Check out Bill Beatty’s video and instructions on how you could use old catalogs to grow mushrooms:

Need:

  1. Old phone book or catalog (thick one)
  2. small trash bags (“tall kitchen can bags”)
  3. Large 6qt boiling pot
  4. Distilled water ($1 gallon jug from a drug store)
  5. 1 Tbs Baking soda
  6. one pound of very fresh large oyster mushrooms

Do:

  1. First need to somehow sterilize (pasteurize) your old catalog. I’ll try baking mine for two or three hours at 300F on a foil-covered cookie sheet.
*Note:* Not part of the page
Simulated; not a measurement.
{"material": "amorphous SiO₂/largely crystalline HfO₂ with an oxide layer of 50% Mg and 50% Sr, at 10.9×10¹⁴ cations/cm²", "family": "thinner and thicker dipole layers between amorphous silica and largely crystalline hafnia", "design": {"dopant": "Mg", "codopant": "Sr", "share": 50, "cations": 12}, "added_cations_1e14_per_cm2": {"Mg": 5.44, "Sr": 5.44}, "method": "Learned potentials made this structure. NEP89 quenched the two films, and PET-MAD relaxed them, and then, with every mass set to 25 u, melted the middle of the stack at 5000 K, held it at 3200 K for 4.5 ps, cooled it to 1400 K in 9 ps and then to 100 K, and relaxed it. r²SCAN at 500 eV (PAW, Γ point, dipole correction) then relaxed it for up to 12 steps, towards 0.12 eV/Å. Atoms tagged 0 stayed where the potentials put them, and those tagged 2 moved as one body. The undoped stacks' and crystalline oxides' values were calculated beforehand in the DFT code, with the same PAW files. A threshold shift is the vacuum step of a blank, which is the same stack with a layer of HfO₂, less this stack's. The blank's layer has as many cations as this one. What HSE06 adds to the blank is taken from a blank with eight. No cell was tested for whether bonds still join the silica to the hafnia.", "check_against_measurements": "At this dose the method failed its check. With La, Al and Y, mean shifts from the blank were 0.37 V off, where predicting no shift gives 0.29, though the three came out in the measured order. From the stack with no layer, which wasn't the check's zero, they were 0.20 V off. The measured values were interpolated or scaled from other doses, and the other elements and quantities are unchecked at this one. Measured with Mg alone, in other stacks: −0.2 V (Ritzenthaler et al., ICICDT 2015) and −0.5 V (Sato et al., VLSI Symposium 2008), both at unknown doses. Measured with Sr alone, in other stacks: the most negative of five caps of unknown dose (Kirsch et al., Applied Physics Letters, 2008), whose shifts were 0.25 to 0.6 V in size (Sivasubramani et al., VLSI Symposium 2007).", "limits": "There is no silicon channel, gate metal or fixed charge, and the layer was put at the interface by hand. The potentials have no explicit long-range electrostatics. PET-MAD's energies favour large dipoles more than r²SCAN's do, so it probably exaggerates differences between layers. The slab's free faces can set its gap. The melt's height is fixed by an assumed volume for each oxide, which the added thickness mostly repeats.", "note": "This is one small glass. Its step scatters from glass to glass by 0.6 to 1.2 V, depending on the layer, so only the mean of many is a prediction. A state's shares are as the DFT code divides it among the atoms, and another division would give other shares.", "zero_of_the_shifts": "The blank only adds HfO₂ to HfO₂, which should shift nothing, yet its vacuum step lies 0.41 ± 0.05 V from that of the stack with no layer, for an unknown cause. So the zero of these shifts is unsure by about that much, and those from the blank were mostly more negative than the measured ones.", "threshold_shift_of_all_cells_V": {"mean": -1.234, "standard_error": 0.091, "cells": 128, "mean_from_the_stack_with_no_layer": -0.824}, "r2SCAN": {"vacuum_step_hafnia_less_silica_eV": -0.36, "slab_gap_eV": 3.831, "highest_filled_state_shares": {"Si": 0.0, "O": 0.93, "Hf": 0.01, "Mg": 0.04, "Sr": 0.02}, "lowest_empty_state_shares": {"Si": 0.06, "O": 0.62, "Hf": 0.07, "Mg": 0.13, "Sr": 0.13}, "threshold_shift_V": -1.393, "largest_force_left_eV_per_angstrom": 0.11, "dopants": {"Mg": {"effective_coordination_number": 4.16, "oxygen_bond_angstrom": 1.992, "share_of_its_oxygens_on_Si": 0.2, "share_of_its_oxygens_on_Hf": 0.7}, "Sr": {"effective_coordination_number": 5.82, "oxygen_bond_angstrom": 2.596, "share_of_its_oxygens_on_Si": 0.52, "share_of_its_oxygens_on_Hf": 0.55}}, "Si_O_Si_bridges": 43, "oxygens_on_one_Si": 10, "O_O_bonds": 0}, "structure_from_the_learned_potentials": {"cell_angstrom": [10.5, 10.5, 30.0], "elements": "Si O O O O O O O O O Si O Si O O Si Si Si O O O O Si O O O O O Si O O Si O O O Si Si O O O O O O O O Si O Si O O Si Si Si O Si Si Si Si O O Si O O Si O O O Si O O Si O O O Hf Hf Hf O O Hf Hf O O O O Hf O O O Hf O O Hf O O O Hf O O Hf Hf Hf O Hf O O O O Hf O Hf O O O Hf Hf O O O O Hf O Hf O Hf O O O O Hf O O O O O O O Hf O O O O Hf Hf O Mg O O Mg O Mg O O Sr O O O Sr Sr Sr Mg Mg O O Sr Sr O Mg", "tags": "101111111000101100001001001001001111110001001000101111111000110011000111211211111111222211121212121221211221222221112122212122121222112111211222111111111111111111111111", "positions_angstrom": [[6.993, 4.302, 11.632], [1.604, 3.578, 8.789], [9.07, 1.666, 9.646], [7.562, 4.628, 15.424], [7.975, 5.529, 11.999], [8.099, 9.827, 10.147], [6.989, 10.496, 12.684], [6.189, 4.556, 10.247], [5.551, 9.469, 10.748], [5.848, 6.997, 9.152], [1.526, 3.075, 7.256], [8.261, 9.441, 5.525], [9.29, 2.296, 11.098], [1.726, 1.472, 7.191], [10.027, 7.001, 11.848], [0.99, 6.843, 11.136], [8.939, 3.014, 6.171], [4.393, 4.19, 7.198], [9.164, 0.213, 7.648], [5.529, 4.785, 6.14], [3.88, 1.049, 10.444], [5.599, 0.946, 6.354], [9.341, 0.075, 6.03], [0.272, 9.56, 13.252], [7.541, 5.536, 7.709], [2.897, 3.779, 6.592], [4.399, 1.904, 12.893], [0.413, 10.182, 5.768], [8.28, 0.438, 8.968], [1.964, 7.457, 12.204], [4.138, 5.215, 8.431], [7.196, 8.347, 6.157], [10.452, 3.384, 10.904], [7.556, 8.106, 11.964], [0.664, 10.085, 10.546], [0.577, 0.114, 12.112], [1.518, 9.095, 9.589], [2.593, 3.132, 11.292], [1.435, 9.415, 8.008], [3.192, 10.084, 6.12], [8.231, 4.339, 5.468], [9.841, 1.197, 12.145], [5.116, 2.912, 7.894], [6.744, 0.899, 8.683], [8.487, 6.832, 9.794], [7.1, 5.345, 6.15], [7.702, 2.66, 7.195], [7.386, 6.855, 8.653], [3.061, 9.087, 10.181], [7.171, 6.848, 5.469], [1.408, 3.809, 10.375], [5.021, 5.668, 9.76], [3.265, 1.703, 11.809], [7.904, 2.97, 11.589], [4.302, 10.102, 9.911], [8.51, 6.893, 11.389], [7.066, 9.593, 11.382], [1.708, 10.411, 6.752], [7.702, 8.119, 7.687], [9.097, 1.572, 5.379], [6.471, 3.87, 14.528], [2.409, 3.45, 15.67], [4.488, 10.1, 8.349], [6.295, 1.896, 7.492], [0.952, 7.599, 9.708], [2.018, 0.832, 12.383], [5.653, 8.899, 6.175], [4.717, 10.113, 6.74], [10.487, 3.394, 6.682], [1.459, 5.34, 10.824], [3.961, 3.088, 15.97], [4.342, 3.396, 17.49], [4.657, 5.975, 24.62], [1.359, 5.967, 20.854], [10.285, 2.452, 19.28], [6.096, 9.478, 23.094], [0.129, 5.952, 19.191], [1.37, 4.134, 18.861], [9.321, 4.486, 19.505], [7.617, 0.76, 20.469], [4.985, 9.675, 19.024], [1.034, 0.663, 18.964], [6.264, 2.486, 20.97], [6.763, 3.662, 18.674], [2.215, 5.977, 24.569], [0.845, 2.477, 23.088], [9.908, 9.477, 24.62], [4.981, 0.728, 22.803], [4.248, 4.567, 19.781], [4.962, 2.597, 19.243], [3.49, 9.3, 20.279], [10.23, 7.727, 22.806], [0.609, 7.886, 16.708], [4.982, 7.726, 22.807], [7.4, 7.297, 16.007], [10.231, 4.228, 22.804], [5.606, 0.65, 14.258], [2.215, 2.477, 24.562], [6.55, 8.215, 18.74], [8.761, 4.226, 24.198], [6.098, 2.477, 23.099], [7.576, 4.087, 20.458], [9.908, 5.976, 24.62], [7.495, 7.869, 20.454], [3.728, 0.857, 18.725], [4.981, 4.226, 22.806], [2.257, 0.725, 22.607], [8.795, 2.419, 20.743], [0.846, 5.978, 23.094], [2.215, 9.481, 24.567], [3.509, 4.224, 24.195], [7.466, 2.48, 24.576], [7.509, 4.222, 22.613], [6.275, 0.834, 18.884], [2.538, 4.105, 20.539], [10.171, 9.516, 19.3], [7.509, 0.732, 22.613], [8.726, 9.547, 20.705], [7.508, 7.727, 22.612], [4.656, 9.476, 24.618], [3.509, 0.725, 24.192], [9.014, 0.773, 18.912], [6.095, 5.976, 23.096], [6.933, 10.376, 15.654], [3.51, 7.725, 24.196], [7.466, 9.48, 24.567], [6.787, 5.974, 20.83], [2.259, 4.228, 22.608], [6.205, 9.545, 20.934], [8.76, 7.726, 24.196], [9.909, 2.475, 24.617], [10.23, 0.726, 22.802], [4.632, 8.883, 17.222], [9.868, 9.246, 17.268], [4.656, 2.474, 24.621], [1.074, 2.451, 20.921], [4.252, 1.537, 15.632], [2.446, 0.606, 20.425], [7.466, 5.978, 24.569], [0.979, 9.518, 20.951], [1.2, 7.802, 18.736], [2.258, 7.726, 22.612], [0.846, 9.477, 23.092], [8.762, 0.726, 24.197], [0.032, 5.831, 17.124], [6.613, 8.805, 16.788], [6.832, 2.328, 14.608], [3.561, 2.32, 20.73], [3.752, 8.455, 15.54], [4.236, 5.983, 11.088], [8.835, 6.091, 15.696], [4.564, 9.517, 14.146], [10.245, 7.316, 14.969], [5.931, 5.653, 17.41], [3.17, 6.931, 14.485], [6.076, 4.31, 12.978], [1.892, 9.036, 15.789], [3.368, 4.899, 13.222], [4.235, 7.987, 12.381], [2.003, 0.805, 16.677], [2.152, 7.901, 20.612], [1.357, 8.009, 13.949], [4.946, 4.164, 15.162], [10.288, 2.598, 17.246], [7.876, 1.864, 16.859], [8.576, 9.083, 14.358], [9.256, 7.381, 19.562], [1.004, 4.069, 16.886]]}, "structure_after_r2SCAN": {"cell_angstrom": [10.5, 10.5, 30.0], "elements": "Si O O O O O O O O O Si O Si O O Si Si Si O O O O Si O O O O O Si O O Si O O O Si Si O O O O O O O O Si O Si O O Si Si Si O Si Si Si Si O O Si O O Si O O O Si O O Si O O O Hf Hf Hf O O Hf Hf O O O O Hf O O O Hf O O Hf O O O Hf O O Hf Hf Hf O Hf O O O O Hf O Hf O O O Hf Hf O O O O Hf O Hf O Hf O O O O Hf O O O O O O O Hf O O O O Hf Hf O Mg O O Mg O Mg O O Sr O O O Sr Sr Sr Mg Mg O O Sr Sr O Mg", "tags": "101111111000101100001001001001001111110001001000101111111000110011000111211211111111222211121212121221211221222221112122212122121222112111211222111111111111111111111111", "positions_angstrom": [[6.95, 4.306, 11.623], [1.604, 3.578, 8.789], [9.058, 1.682, 9.628], [7.379, 4.686, 15.404], [7.919, 5.539, 12.011], [8.087, 9.841, 10.156], [6.936, 10.489, 12.692], [6.178, 4.558, 10.219], [5.53, 9.46, 10.746], [5.848, 6.997, 9.152], [1.526, 3.075, 7.256], [8.261, 9.441, 5.525], [9.263, 2.322, 11.079], [1.726, 1.472, 7.191], [10.016, 6.952, 11.846], [0.975, 6.843, 11.128], [8.939, 3.014, 6.171], [4.393, 4.19, 7.198], [9.164, 0.213, 7.648], [5.529, 4.785, 6.14], [3.846, 1.037, 10.426], [5.599, 0.946, 6.354], [9.341, 0.075, 6.03], [0.197, 9.554, 13.205], [7.541, 5.536, 7.709], [2.897, 3.779, 6.592], [4.35, 1.917, 12.862], [0.413, 10.182, 5.768], [8.28, 0.438, 8.968], [1.945, 7.483, 12.184], [4.138, 5.215, 8.431], [7.196, 8.347, 6.157], [10.402, 3.434, 10.871], [7.551, 8.111, 11.953], [0.633, 10.098, 10.512], [0.537, 0.114, 12.084], [1.499, 9.091, 9.587], [2.535, 3.111, 11.276], [1.435, 9.415, 8.008], [3.192, 10.084, 6.12], [8.231, 4.339, 5.468], [9.831, 1.23, 12.12], [5.116, 2.912, 7.894], [6.744, 0.899, 8.683], [8.482, 6.824, 9.798], [7.1, 5.345, 6.15], [7.702, 2.66, 7.195], [7.386, 6.855, 8.653], [3.04, 9.073, 10.171], [7.171, 6.848, 5.469], [1.376, 3.819, 10.366], [5.013, 5.673, 9.757], [3.22, 1.692, 11.784], [7.874, 2.982, 11.574], [4.281, 10.087, 9.91], [8.494, 6.885, 11.397], [7.043, 9.596, 11.384], [1.708, 10.411, 6.752], [7.702, 8.119, 7.687], [9.097, 1.572, 5.379], [6.332, 3.888, 14.496], [2.255, 3.458, 15.622], [4.488, 10.1, 8.349], [6.295, 1.896, 7.492], [0.925, 7.596, 9.699], [1.986, 0.81, 12.361], [5.653, 8.899, 6.175], [4.717, 10.113, 6.74], [10.487, 3.394, 6.682], [1.468, 5.344, 10.83], [3.808, 3.101, 15.919], [4.193, 3.419, 17.433], [4.459, 5.999, 24.586], [1.16, 5.987, 20.817], [10.091, 2.478, 19.25], [5.898, 9.502, 23.06], [-0.059, 5.972, 19.148], [1.179, 4.15, 18.819], [9.13, 4.523, 19.49], [7.427, 0.782, 20.438], [4.808, 9.706, 19.003], [0.848, 0.684, 18.924], [6.07, 2.516, 20.93], [6.576, 3.706, 18.648], [2.017, 6.001, 24.535], [0.647, 2.501, 23.054], [9.71, 9.501, 24.586], [4.783, 0.752, 22.768], [4.033, 4.596, 19.724], [4.766, 2.63, 19.219], [3.291, 9.327, 20.232], [10.032, 7.751, 22.772], [0.45, 7.904, 16.678], [4.784, 7.75, 22.773], [7.277, 7.377, 15.936], [10.033, 4.252, 22.77], [5.507, 0.66, 14.25], [2.017, 2.501, 24.528], [6.363, 8.208, 18.708], [8.563, 4.249, 24.163], [5.9, 2.501, 23.064], [7.387, 4.12, 20.43], [9.71, 6.0, 24.586], [7.311, 7.884, 20.423], [3.54, 0.891, 18.703], [4.783, 4.25, 22.772], [2.059, 0.748, 22.572], [8.601, 2.442, 20.701], [0.648, 6.002, 23.06], [2.017, 9.504, 24.533], [3.311, 4.248, 24.16], [7.268, 2.504, 24.542], [7.311, 4.246, 22.579], [6.09, 0.863, 18.845], [2.334, 4.132, 20.506], [9.977, 9.539, 19.26], [7.311, 0.756, 22.579], [8.535, 9.566, 20.668], [7.31, 7.75, 22.578], [4.458, 9.5, 24.584], [3.311, 0.749, 24.158], [8.826, 0.788, 18.884], [5.897, 6.0, 23.062], [6.807, 10.417, 15.653], [3.312, 7.749, 24.161], [7.268, 9.504, 24.533], [6.59, 5.997, 20.8], [2.061, 4.252, 22.574], [6.013, 9.567, 20.887], [8.562, 7.75, 24.162], [9.711, 2.499, 24.583], [10.032, 0.75, 22.768], [4.48, 8.941, 17.19], [9.703, 9.272, 17.202], [4.458, 2.498, 24.586], [0.88, 2.475, 20.883], [4.117, 1.551, 15.587], [2.25, 0.635, 20.396], [7.268, 6.002, 24.535], [0.779, 9.541, 20.909], [1.015, 7.818, 18.699], [2.06, 7.75, 22.578], [0.648, 9.501, 23.058], [8.563, 0.75, 24.162], [-0.143, 5.846, 17.082], [6.471, 8.843, 16.777], [6.718, 2.354, 14.587], [3.365, 2.351, 20.7], [3.634, 8.475, 15.514], [4.215, 5.98, 11.076], [8.682, 6.125, 15.662], [4.444, 9.544, 14.116], [10.132, 7.32, 14.924], [5.731, 5.678, 17.399], [3.101, 6.929, 14.468], [5.991, 4.313, 12.935], [1.765, 9.025, 15.768], [3.232, 4.897, 13.19], [4.237, 7.96, 12.404], [1.889, 0.791, 16.677], [1.96, 7.928, 20.581], [1.281, 8.007, 13.929], [4.79, 4.163, 15.089], [10.088, 2.627, 17.221], [7.681, 1.906, 16.87], [8.494, 9.137, 14.396], [9.063, 7.401, 19.517], [0.826, 4.074, 16.838]]}, "run_times": ["melt and quench of 2 cells with the learned potential PET-MAD, 64 runs (168 atoms): 3,238 to 5,884 s each on 4 vCPUs (AMD EPYC, Intel Xeon).", "r²SCAN relaxation, 128 runs (168 atoms): 125 to 979 s each on 16 vCPUs (AMD EPYC, Intel Xeon).", "HSE06 single point, 4 runs (168 atoms): 448 to 914 s each on 16 vCPUs (AMD EPYC, Intel Xeon)."]}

Then I’ll boil a couple of quarts of distilled water in my biggest pasta pot, add a teaspoon of baking soda, then dunk the catalog and let it soak and swell up. (Use less soda? How much water to swell up a catalog without saturating it?)
  2. Add mushrooms to cooled catalog: I’ll try slicing the mushrooms very thin, then adding slices to many places in the catalog. If that doesn’t work, maybe I’ll blender the mushrooms in cold distilled water and use it instead. Conventional instructions have you first make some mushroom+grain material in jars, then days later you mix this “spawn” into the damp chopped straw.
  3. Grow: I’ll store the swollen catalog in a white plastic garbage bag. Push the catalog sides so the damp paper opens up a lot. Probably we want lots of air gaps, and not a solid wet log? Tie it off, then poke ten or twenty holes in the bag with a pencil or nail.
  4. Grow: Store it out of the way in a closet for one and a half to two weeks. See if the white mushroom stuff completely takes over the paper. Perhaps it will take longer, since paper catalog is denser than chopped straw. Fuzzy white = good. Colorful or dark is mold=bad.
  5. Trigger mushroom growth: put the bag overnight in your refrigerator. Then store it in an undisturbed spot in basement or washroom.
  6. Freakin huge edible mushrooms push out of those nail holes.
  7. Go look for Oyster Mushroom recipes. Or just slice and fry them in butter.